Aim of the exercise
Decide whether each statement agrees with the passage headed "Supplied passage", which concerns clients who keep asking for extras. Reply yes or no to each and quote exactly the words that decide it. (a) Frank was paid for the first book without any delay. (b) The last minute chapter that Nathan added was about 25 pages long. (c) For the second book, Nathan promised to pay everything in advance.

Supplied passage
+++++
What should you do if you think you have wrapped up a deal with a client for a certain amount, but then the client asks for a series of extras - usually over a period of time rather than all at once? This is why it's called a nibble, because it's like take a series of small bites of something. Real estate people frequently encounter such a client, when they think they are about to close on a sale. The client starts asking for add-ons, such as can the owner fix the roof; can the owner cover the cost of a paint-job; can the owner leave the bookcases in the den? And so on and on, and often owners agree rather than stop a sale of several hundred thousand dollars over a few thousand dollars more in extras given to the owner.
Such nibbles go on all the time in business, whether you are selling a property or business to your providing professional services. Clients seek to get as much as they can for as little money as possible, and may keep on asking even after you reach what you think is an agreement. They still ask for more, often over a few days or weeks, as add-ons to a hoped for sale, and frequently sellers or service providers give in, thinking this will close the current sale as well as encourage more business in the future. But is that something you really want to do?
That's what happened to Frank, who helped clients in writing their books. He made arrangements with one client, Nathan, which turned into something of a nightmare, because Nathan was co-writing the book with another person who was paying the bills. So at one point, Nathan had trouble getting his partner to pay in a timely manner, so he asked Frank if he could keep writing to make their deadline. Because the book was on a timely subject in the news, Frank made an exception to getting payment upfront for work to do, since Nathan kept assuring him they had a contract and he would be paid. So Frank caved, concerned the project would end and he wouldn't get paid at all. Eventually, he was paid, but there was a three month delay, and in the meantime, Nathan kept adding in some extra services, such as a last minute chapter of about 25 pages beyond the original contract word. Also, Nathan asked Frank to write up information from some online articles and to meet with him to do some interviews for the book. As a result of these requests, Frank spent about 30 hours more than estimated to complete the project. And, of course, Nathan didn't pay anymore.
Then, Nathan contacted Frank about another book. This time he promised to pay all in advance and pay more if the word count went over, plus he added in a few thousand dollars for editing. So Frank agreed on the amount and terms. But soon after Nathan advised Frank that he would be sending a substantial payment up front in a few weeks, he explained how he would also send Frank topics to research for the chapters he would be writing. Further, he said he planned to come to Frank's city for a couple of days, so they could do some interviews. Oh, and then the editing would be for about 25,000 words that Nathan had written himself, whereas Frank had understood this fee for editing for what he had already written to polish it up. Thus, even though Nathan had corrected for previous problems and an extra word count, now Frank felt that Nathan was asking more still extra work, though the particular type of work was different.
So what should Fred do, and what should you do in a similar situation with a client who asks for more and more regardless of your industry?
1. Remember that no written agreement is binding until all parties sign it, and you can always void or change an informal agreement to be followed up by a written agreement. Just don't take any money for an agreement until you are sure you want to do it.
2. Remind yourself that it can be better not to take on a project if you will be making substantially less than your usual per hourly rate, after you figure out the number of hours you are likely to spend for that income, and include any of your costs, such as for travel.
3. Factor in the amount of time or any costs involved in doing any extra work that the client is requesting, and assess how much that extra work will impact your earnings for doing the project. Also, consider the likelihood of getting one or more other clients to replace the work for this client and how much you need the income from that client, even if less than your usual hourly earnings.
+++++
Collected material
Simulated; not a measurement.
{"formula": "Pd6AgSb", "space_group": "P4/mmm", "property": "Mössbauer parameters", "of": {"nucleus": "121Sb"}, "method": {"name": "r²SCAN", "program": "dft", "known_error": "In our tests its isomer shifts missed 16 measured ones by 0.5 mm/s on average, and its quadrupole couplings missed 83 measured ones of various elements, three of them Sb's, by 10% in the median."}, "notes": ["The parameters are for atoms at rest. Velocities are for the γ ray of 37.13 keV. The coupling is eQVzz, for the ground level's tabulated quadrupole moment Q of −543 mb (Stone, IAEA, INDC(NDS)-0833, 2021).", "The isomer shift is against InSb, from the density at the nucleus by a straight line that is fitted to the measured shifts of 16 sites. In our tests that line put InSb itself at +0.47 mm/s, and not at zero. How well it ranks similar crystals hasn't been tested.", "Spin–orbit coupling is left out, which can move the gradients at and beside Sb. In our tests it moved some heavy elements' by next to nothing, and Bi's in Bi₂Se₃ by over half."], "caution": "Some of these results are doubtful; see the notes after them.", "structure": {"cell": {"a": 5.606, "c": 4.025}, "sites": [["Pd", "2e", 0, 0.5, 0.5], ["Pd", "4j", 0.2519, 0.2519, 0], ["Ag", "1b", 0, 0, 0.5], ["Sb", "1d", 0.5, 0.5, 0.5]], "relaxed_in": "r²SCAN", "starting_structure": "a guess, made by putting other elements into another crystal's structure, and relaxing or resizing it with learned potentials"}, "values": {"sites": {"Sb": {"isomer_shift_mm_per_s": 0.72, "quadrupole_coupling_mm_per_s": -0.26, "Vzz_1e21_V_per_m2": 0.59, "asymmetry": 0, "Vzz_axis": "along c"}}}, "ground_state": {"method": "r²SCAN", "program": "dft", "energy_above_hull_meV_per_atom": 23, "magnetic_order": "none"}, "notes_on_the_results": {"notes": ["At Sb, a coarser mesh of k-points changes the quadrupole coupling by 0.01 mm/s.", "By Löwdin's projections, Sb's valence shell holds 1.60 s and 3.08 p electrons, of which the p orbital along the axis of Vzz holds 1.01 electrons, and the two across it 1.03 each on average. These counts move charge from anions to cations, so they compare only between sites with like neighbours, and to about 0.03 electron. In our tests an imbalance of under 0.2 electron followed the gradient poorly. In a few test crystals an s electron was worth about −19 mm/s of shift, and a p electron +1."]}, "run_times": {"this_property": ["r²SCAN single point with electric field gradients (8 atoms, 3,146 k-points): 17 s on 16 vCPUs (AMD EPYC).", "r²SCAN single point with electric field gradients (8 atoms, 1,408 k-points): 27 s on 4 vCPUs (AMD EPYC).", "r²SCAN single point (8 atoms, 686 k-points): 26 s on 4 vCPUs (AMD EPYC).", "Together these used 8.1 vCPU-minutes."]}}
+++++
Solution for this exercise
(a) No: "there was a three month delay". (b) Yes: "a last minute chapter of about 25 pages". (c) Yes: "This time he promised to pay all in advance".